Boeing’s space taxi to ferry passengers into orbit by 2019

Not content with trying to develop a flying car, the US plane maker is building a space taxi designed to ferry passengers into low-Earth orbit.

Boeing's Starliner space taxi will shuttle passengers to the International Space Station and other low-Earth orbit destinations. Courtesy Nasa
Powered by automated translation

Boeing has set its sights somewhat higher than those chasing the flying car dream such as Airbus and Uber – it aims to have its space taxi shuttling passengers into low-Earth orbit by 2019.

The US plane maker’s Starliner CST-100 is designed to take up to seven people into space, initially to the International Space Station (ISS) but the company envisages commercial travellers being ferried into orbit soon after the first crew flights to the ISS.

Nasa provided Boeing with an investment of US$4.2 billion in 2014 to build and fly the passenger spacecraft.

Already, Bigelow Aerospace and Space Adventures have been working with Boeing to advance space tourism. Other firms such as Elon Musk’s SpaceX and Sir Richard Branson’s Virgin Galactic are also in the market for space tourism. In February, Mr Musk announced two mystery space tourists put down a “significant deposit” with SpaceX to take a round-trip around the Moon. While it is extremely difficult to say how much they might have paid, it will certainly have been in the multiple millions of dollars each.

Nasa estimates that a round-trip to the ISS on the SpaceX Crew Dragon or the Boeing CST-100 Starliner would cost about US$58 million per person, according to the science journal The Verge.

Looking to the future, Brandon Setayesh, an engineer on the CST-100 programme, says that he sees spaceflight being as common as air travel is today.

“It’s very common to get a flight to go to another city, to go to another country within one day, within a few hours,” he says. “And so we plan to do that with commercial space travel.”

Siamak Ghofranian, a Boeing technical fellow, helped to develop a docking system for the Starliner, called the NDS, which has been tested in Alabama and Texas. The NDS is designed to dock with the Boeing-built International Docking Adapter, which was installed on the ISS during spacewalks by the Nasa astronauts Jeff Williams and Kate Rubins.

In January, Boeing unveiled the advanced new lightweight spacesuits that space tourists will sport aboard the Starliner space taxi during commercial trips to and from and the ISS and other low-Earth orbit destinations.
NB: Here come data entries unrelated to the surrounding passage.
O 2.312 1.421 13.335
O 8.613 5.918 13.512
O 0.872 10.228 13.535
Al 0.395 1.208 13.712
Al 3.495 2.587 13.832
Al 6.009 3.339 13.777
Al 9.674 4.357 13.806
Al 7.069 8.523 13.889
O 8.818 8.6 13.941
Al 5.358 0.234 14.041
O 0.314 2.919 14.323
Al 2.271 5.351 14.314
Al 5.134 6.155 14.318
O 5.074 1.912 14.498
O 0.549 5.51 14.533
Al 9.96 7.039 14.454
H 1.251 3.25 14.646
O 2.635 3.737 14.81
O 6.492 7.155 14.812
O 6.639 10.018 14.811
O 9.408 0.935 14.948
O 6.046 4.724 14.902
O 3.493 6.571 14.855
Al 2.837 8.327 14.939
O 3.916 9.945 14.914
Al 7.642 5.623 15.097
O 0.969 8.06 15.192
O 8.65 4.122 15.334
Al 8.058 10.673 15.699
Al 9.155 2.511 15.888
O 8.859 6.733 15.941
H 3.953 10.025 15.883
H 0.754 8.347 16.106
H 8.547 7.584 16.319
O 7.653 1.542 16.532
O 3.062 8.496 16.705
O 8.502 9.383 16.767
H 4.574 1.079 16.929
H 0.993 5.92 17.143
H 9.396 9.343 17.13
H 4.877 4.688 17.166
O 10.17 2.603 17.283
H 0.422 3.337 17.34
H 2.705 5.497 17.317
H 5.418 10.378 17.543
C 5.207 0.718 17.742
H 4.207 3.158 17.735
H 7.184 5.269 17.673
H 1.69 10.578 17.651
C 1.877 6.044 17.777
Si 6.725 1.778 17.922
C 4.924 3.943 17.971
Si 2.342 7.839 17.99
N 6.269 3.416 18.101
N 0.813 8.733 18.172
H 0.138 0.022 18.323
H 8.255 4.059 18.389
C 7.235 4.448 18.408
C 1.009 10.171 18.402
H 4.609 0.718 18.656
H 1.677 5.569 18.74
H 4.596 4.425 18.902
H 10.04 7.125 18.923
H 1.294 2.094 19.136
H 8.084 0.16 19.158
C 10.261 8.165 19.168
H 9.315 8.715 19.175
C 7.783 1.197 19.334
H 4.365 7.493 19.334
H 8.693 1.792 19.444
H 7.048 4.906 19.39
H 1.421 10.389 19.398
C 3.428 8.036 19.494
H 3.683 9.081 19.686
H 10.22 3.98 19.864
C 1.613 2.712 19.966
H 0.31 8.202 20.188
H 7.224 1.233 20.272
H 3.433 1.594 20.365
C 0.791 3.789 20.38
H 2.961 7.623 20.392
C 2.819 2.441 20.659
H 5.827 3.363 20.727
H 1.768 9.67 21.397
H 9.824 10.675 21.377
C 1.19 4.602 21.471
H 5.523 4.791 21.722
C 3.235 3.246 21.755
C 5.705 3.714 21.755
H 0.56 5.422 21.8
H 8.501 1.91 22.111
C 2.412 4.335 22.142
C 10.21 0.577 22.227
Mo 1.138 2.45 22.184

O -6.054 -10.705 -2.121
Pt -11.038 -9.2 -2.105
Pt -4.762 -9.237 -2.108
Pt -4.76 -3.008 -2.142
O -3.399 -10.748 -1.975
O -9.722 -4.544 -1.972
O -6.109 -4.542 -2.002
O -3.383 -4.533 -2.018
O -9.709 -10.747 -1.897
Cd -7.806 -7.915 -1.057
Cd -1.549 -7.744 -1.145
Cd -1.598 -1.527 -1.146
Cd -7.832 -1.423 -1.033
O -4.454 -12.278 -0.144
O -11.101 -9.434 -0.052
O -4.561 -9.383 -0.127
O -11.079 -5.896 -0.074
O -4.764 -5.901 -0.078
O -11.072 -3.282 -0.063
O -4.774 -3.291 -0.084
O -11.115 -12.111 -0.042
Pt -3.168 -10.809 0.047
Pt -3.191 -4.605 0.029
Pt -0.059 -4.606 0.045
Pt -0.063 -10.791 0.088
O -7.928 -5.909 0.116
O -1.627 -5.893 0.122
Pt -9.491 -4.615 0.059
Pt -6.352 -4.616 0.051
O -1.592 -12.116 0.157
Pt -9.522 -10.814 0.163
O -1.601 -9.46 0.196
O -7.926 -3.326 0.156
O -1.628 -3.311 0.154
O -8.248 0.142 0.333
O -8.205 -9.408 0.363
Cd -4.868 -7.741 1.296
Cd -4.879 -1.302 1.346
Cd -11.138 -7.635 1.373
Cd -11.129 -1.415 1.381
O -9.284 -4.649 2.049
O -2.984 -4.635 2.027
O -9.375 -10.841 2.147
O -2.979 -10.833 2.056
O -6.56 -4.652 2.052
Mg -7.925 -6.213 2.29
Mg -7.926 -3.083 2.296
Mg -7.924 -9.293 2.368
O -6.628 -7.723 2.383
O -3.047 -7.706 2.442
O -6.639 -1.577 2.378
O -3.038 -1.554 2.45
Mg -7.947 -0.002 2.358
O -9.338 -7.685 2.472
O -9.339 -1.597 2.482
O -6.847 1.543 2.916
Cd -4.808 1.483 3.136
Cd -4.746 -4.724 3.243
O -8.006 -2.922 4.336
O -8.056 -8.936 4.42
Mg -6.419 -7.721 4.394
Pt -3.257 -7.737 4.448
O -8.045 -6.384 4.36
Mg -6.405 -1.551 4.38
O -8.069 -0.37 4.446
O -4.781 -9.109 4.627
O -4.804 -6.404 4.592
O -4.779 -2.946 4.633
O -4.765 -0.238 4.551
Cd -7.936 1.558 5.261
Cd -8.035 -4.632 5.556
O -6.164 -7.808 6.512
O -6.152 -1.622 6.489
Mg -4.862 -0.057 6.545
Mg -4.857 -6.256 6.608
Pt -4.857 3.06 6.616
O -6.207 -4.661 6.801
O -6.22 1.54 6.753
Relaxed structures: Ni on AlAs(001)

The contact is strained to fit the semiconductor's face, in one or more orientations, and the learned potential PET-MAD chose the terminations. DFT then relaxed each cell, with the semiconductor's middle held.

A periodic cell with two interfaces (Al41As34Ni92), relaxed in r2SCAN:
167
Lattice="4.0138 8.0275 0 -8.0275 4.0138 0 -2.5606 -0.8416 32.0942" pbc="T T T"
As -4.014 2.007 0
As 0 2.007 0
As -4.014 6.021 0
As 0 6.021 0
As -4.014 10.034 0
Al -2.007 2.007 1.419
Al -6.021 6.021 1.419
Al -2.007 6.021 1.419
Al 2.007 6.021 1.419
Al -2.007 10.034 1.419
As -6.021 4.014 2.838
As -2.007 4.014 2.838
As -6.021 8.028 2.838
As -2.007 8.027 2.838
As 2.007 8.027 2.838
Al -8.028 4.014 4.257
Al -4.014 4.014 4.257
Al 0 4.014 4.257
Al -4.014 8.027 4.257
Al 0 8.027 4.257
As -3.986 6.024 5.608
As -4.041 1.972 5.694
As 0.003 1.992 5.716
As -0.053 6.033 5.71
As -3.994 10.071 5.673
Al -5.951 6.075 7.04
Al 1.999 6.095 7.034
Al -2.034 1.933 7.103
Al -2.077 6.007 7.145
Al -2.026 10.032 7.162
As -5.726 8.099 8.33
As -5.543 4.11 8.442
As -2.244 3.949 8.459
As -2.416 7.997 8.593
As 1.978 7.978 8.653
Ni -3.872 3.692 10.127
Ni -4.232 8.425 10.106
Ni -6.362 5.574 10.244
Al 0.967 4.08 10.302
Al -3.575 1.148 10.399
Al -0.761 1.494 10.417
Ni -1.556 6.362 10.381
Ni 0.851 6.7 10.374
Ni -4.683 11.065 10.368
Ni -1.348 3.885 10.487
Al -3.998 6.08 10.49
Al -6.286 3.155 10.561
Ni -1.855 8.82 10.588
Ni -2.386 2.497 12.094
Ni -0.177 5.311 12.107
Ni -5.464 7.16 12.067
Ni 1.966 8.117 12.145
Al -5.727 9.637 12.062
Ni -4.787 2.231 12.182
Ni 0.156 2.792 12.165
Ni -7.594 4.356 12.191
Ni -5.114 4.663 12.178
Ni -2.675 4.968 12.168
Ni -2.98 7.439 12.187
Ni -0.481 7.728 12.194
Ni -3.351 9.876 12.161
Ni -1.25 3.892 13.834
Ni -3.418 1.112 13.87
Ni -0.981 1.431 13.863
Ni -6.218 3.266 13.877
Ni -3.733 3.6 13.862
Ni -6.512 5.757 13.862
Ni -4.059 6.072 13.876
Ni -1.588 6.355 13.865
Ni 0.89 6.676 13.877
Ni -6.824 8.232 13.862
Ni -4.38 8.502 13.869
Ni -1.889 8.842 13.857
Ni -4.675 11.002 13.873
Ni -2.046 0.036 15.583
Ni -4.823 2.199 15.57
Ni -2.359 2.509 15.566
Ni 0.107 2.811 15.57
Ni -7.594 4.371 15.575
Ni -5.12 4.67 15.568
Ni -2.648 4.977 15.566
Ni -0.198 5.279 15.568
Ni -5.444 7.132 15.579
Ni -2.965 7.444 15.584
Ni -0.507 7.763 15.587
Ni -5.752 9.609 15.569
Ni -3.276 9.917 15.568
Ni -3.433 1.138 17.299
Ni -0.962 1.419 17.287
Ni -6.202 3.285 17.301
Ni -3.727 3.592 17.294
Ni -1.285 3.9 17.288
Ni -6.514 5.744 17.29
Ni -4.042 6.055 17.305
Ni -1.588 6.363 17.297
Ni 0.892 6.669 17.285
Ni -6.83 8.21 17.287
Ni -4.356 8.534 17.291
Ni -1.903 8.848 17.299
Ni -4.672 10.993 17.283
Ni -2.05 0.03 18.993
Ni -4.804 2.227 19.017
Ni -2.35 2.514 19.03
Ni 0.092 2.805 18.971
Ni -7.592 4.338 18.995
Ni -5.091 4.679 19.012
Ni -0.21 5.291 18.984
Ni -5.429 7.134 18.988
Ni -2.977 7.453 19.01
Ni -0.5 7.761 18.96
Ni -5.744 9.609 19.012
Ni -3.295 9.921 19.024
Ni -2.657 4.968 19.052
Ni -6.848 8.197 20.619
Ni -3.405 1.107 20.727
Ni -0.958 1.391 20.674
Ni -6.177 3.314 20.698
Ni -6.541 5.767 20.663
Ni -1.571 6.392 20.72
Ni 0.812 6.648 20.681
Ni -1.851 8.854 20.667
Ni -1.229 3.909 20.759
Ni -4.059 6.088 20.759
Ni -4.35 8.539 20.769
Ni -4.736 10.965 20.751
Ni -3.732 3.604 20.855
Al -2.179 2.354 22.447
Ni -7.756 4.339 22.443
Al -2.64 5.078 22.44
Ni -7.776 6.775 22.43
Al -6.161 9.493 22.436
Al -3.082 9.992 22.376
Al -5.392 4.822 22.492
Ni -5.454 7.185 22.485
Relaxed structures: NbAu2

Hydrostatic pressure was applied to NbAu2. The atoms and the lattice relaxed at each pressure.

NbAu2 (P6/mmm), relaxed in LAK (VASP):
{"group": "P6/mmm", "cell": {"a": 4.738, "c": 2.791}, "sites": [["Au", "2d", "1/3", "2/3", 0.5], ["Nb", "1a", 0, 0, 0]]}

NbAu2 (P6/mmm), at 4 GPa, relaxed in r2SCAN (our DFT code):
{"group": "P6/mmm", "cell": {"a": 4.631, "c": 2.726}, "sites": [["Au", "2d", "1/3", "2/3", 0.5], ["Nb", "1a", 0, 0, 0]]}

NbAu2 (P6/mmm), at 4 GPa, relaxed in PBEsol (our DFT code):
{"group": "P6/mmm", "cell": {"a": 4.591, "c": 2.715}, "sites": [["Au", "2d", "1/3", "2/3", 0.5], ["Nb", "1a", 0, 0, 0]]}

NbAu2 (P6/mmm), at 4 GPa, relaxed in optB86b-vdW (VASP):
{"group": "P6/mmm", "cell": {"a": 4.622, "c": 2.73}, "sites": [["Au", "2d", "1/3", "2/3", 0.5], ["Nb", "1a", 0, 0, 0]]}

NbAu2 (P6/mmm), at 4 GPa, relaxed in MS-PBEl (VASP):
{"group": "P6/mmm", "cell": {"a": 4.591, "c": 2.72}, "sites": [["Au", "2d", "1/3", "2/3", 0.5], ["Nb", "1a", 0, 0, 0]]}

NbAu2 (P6/mmm), at 4 GPa, relaxed in LAK (VASP):
{"group": "P6/mmm", "cell": {"a": 4.7, "c": 2.769}, "sites": [["Au", "2d", "1/3", "2/3", 0.5], ["Nb", "1a", 0, 0, 0]]}

NbAu2 (P6/mmm), at 4 GPa, relaxed in HSE06 (our DFT code):
{"group": "P6/mmm", "cell": {"a": 4.628, "c": 2.707}, "sites": [["Au", "2d", "1/3", "2/3", 0.5], ["Nb", "1a", 0, 0, 0]]}

NbAu2 (P6/mmm), at 4 GPa, relaxed in LDA (SIESTA):
{"group": "P6/mmm", "cell": {"a": 4.569, "c": 2.694}, "sites": [["Au", "2d", "1/3", "2/3", 0.5], ["Nb", "1a", 0, 0, 0]]}

NbAu2 (P6/mmm), at 8 GPa, relaxed in r2SCAN (our DFT code):
{"group": "P6/mmm", "cell": {"a": 4.603, "c": 2.711}, "sites": [["Au", "2d", "1/3", "2/3", 0.5], ["Nb", "1a", 0, 0, 0]]}

NbAu2 (P6/mmm), at 8 GPa, relaxed in PBEsol (our DFT code):
{"group": "P6/mmm", "cell": {"a": 4.565, "c": 2.7}, "sites": [["Au", "2d", "1/3", "2/3", 0.5], ["Nb", "1a", 0, 0, 0]]}

NbAu2 (P6/mmm), at 8 GPa, relaxed in optB86b-vdW (VASP):
{"group": "P6/mmm", "cell": {"a": 4.594, "c": 2.715}, "sites": [["Au", "2d", "1/3", "2/3", 0.5], ["Nb", "1a", 0, 0, 0]]}

NbAu2 (P6/mmm), at 8 GPa, relaxed in MS-PBEl (VASP):
{"group": "P6/mmm", "cell": {"a": 4.565, "c": 2.705}, "sites": [["Au", "2d", "1/3", "2/3", 0.5], ["Nb", "1a", 0, 0, 0]]}

NbAu2 (P6/mmm), at 8 GPa, relaxed in LAK (VASP):
{"group": "P6/mmm", "cell": {"a": 4.666, "c": 2.75}, "sites": [["Au", "2d", "1/3", "2/3", 0.5], ["Nb", "1a", 0, 0, 0]]}

NbAu2 (P6/mmm), at 8 GPa, relaxed in HSE06 (our DFT code):
{"group": "P6/mmm", "cell": {"a": 4.6, "c": 2.692}, "sites": [["Au", "2d", "1/3", "2/3", 0.5], ["Nb", "1a", 0, 0, 0]]}

NbAu2 (P6/mmm), at 8 GPa, relaxed in LDA (SIESTA):
{"group": "P6/mmm", "cell": {"a": 4.546, "c": 2.68}, "sites": [["Au", "2d", "1/3", "2/3", 0.5], ["Nb", "1a", 0, 0, 0]]}

NbAu2 (P6/mmm), at 12 GPa, relaxed in r2SCAN (our DFT code):
{"group": "P6/mmm", "cell": {"a": 4.577, "c": 2.697}, "sites": [["Au", "2d", "1/3", "2/3", 0.5], ["Nb", "1a", 0, 0, 0]]}

NbAu2 (P6/mmm), at 12 GPa, relaxed in PBEsol (our DFT code):
{"group": "P6/mmm", "cell": {"a": 4.541, "c": 2.687}, "sites": [["Au", "2d", "1/3", "2/3", 0.5], ["Nb", "1a", 0, 0, 0]]}

NbAu2 (P6/mmm), at 12 GPa, relaxed in optB86b-vdW (VASP):
{"group": "P6/mmm", "cell": {"a": 4.569, "c": 2.701}, "sites": [["Au", "2d", "1/3", "2/3", 0.5], ["Nb", "1a", 0, 0, 0]]}

NbAu2 (P6/mmm), at 12 GPa, relaxed in MS-PBEl (VASP):
{"group": "P6/mmm", "cell": {"a": 4.541, "c": 2.691}, "sites": [["Au", "2d", "1/3", "2/3", 0.5], ["Nb", "1a", 0, 0, 0]]}

NbAu2 (P6/mmm), at 12 GPa, relaxed in LAK (VASP):
{"group": "P6/mmm", "cell": {"a": 4.636, "c": 2.733}, "sites": [["Au", "2d", "1/3", "2/3", 0.5], ["Nb", "1a", 0, 0, 0]]}

NbAu2 (P6/mmm), at 12 GPa, relaxed in HSE06 (our DFT code):
{"group": "P6/mmm", "cell": {"a": 4.574, "c": 2.679}, "sites": [["Au", "2d", "1/3", "2/3", 0.5], ["Nb", "1a", 0, 0, 0]]}

NbAu2 (P6/mmm), at 12 GPa, relaxed in LDA (SIESTA):
{"group": "P6/mmm", "cell": {"a": 4.524, "c": 2.668}, "sites": [["Au", "2d", "1/3", "2/3", 0.5], ["Nb", "1a", 0, 0, 0]]}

The signature “Boeing Blue” spacesuits are much lighter, as well as more flexible and comfortable compared to earlier generations of spacesuits, Boeing says.

“We slogged through some of the real engineering challenges and now we are getting to the point where those challenges are largely behind us and it’s time to get on to the rubber meeting the road,” says Chris Ferguson, a former Nasa Space Shuttle commander who now works for Boeing as a Starliner programme director.

The inaugural Starliner flight tests are slated to begin in 2018 under contract to Nasa. The first test flight will carry a crew of two. Soon after the crew size will grow to four when regular crew rotation flights to the ISS start as soon as 2019, to be followed by flights for up to seven fee-paying passengers.

“To me, it’s a very tangible sign that we are really moving forward and we are a lot closer than we’ve been,” Mr Ferguson says. “The next time we pull all this together, it might be when astronauts are climbing into the actual spacecraft.”

Boeing is currently manufacturing the Starliner spacecraft at the company’s Commercial Crew and Cargo Processing Facility at Nasa’s Kennedy Space Center in Florida.

While the space taxi will not ease congestion on the ground it is sure to be the ride of a lifetime – albeit it an extremely expensive one.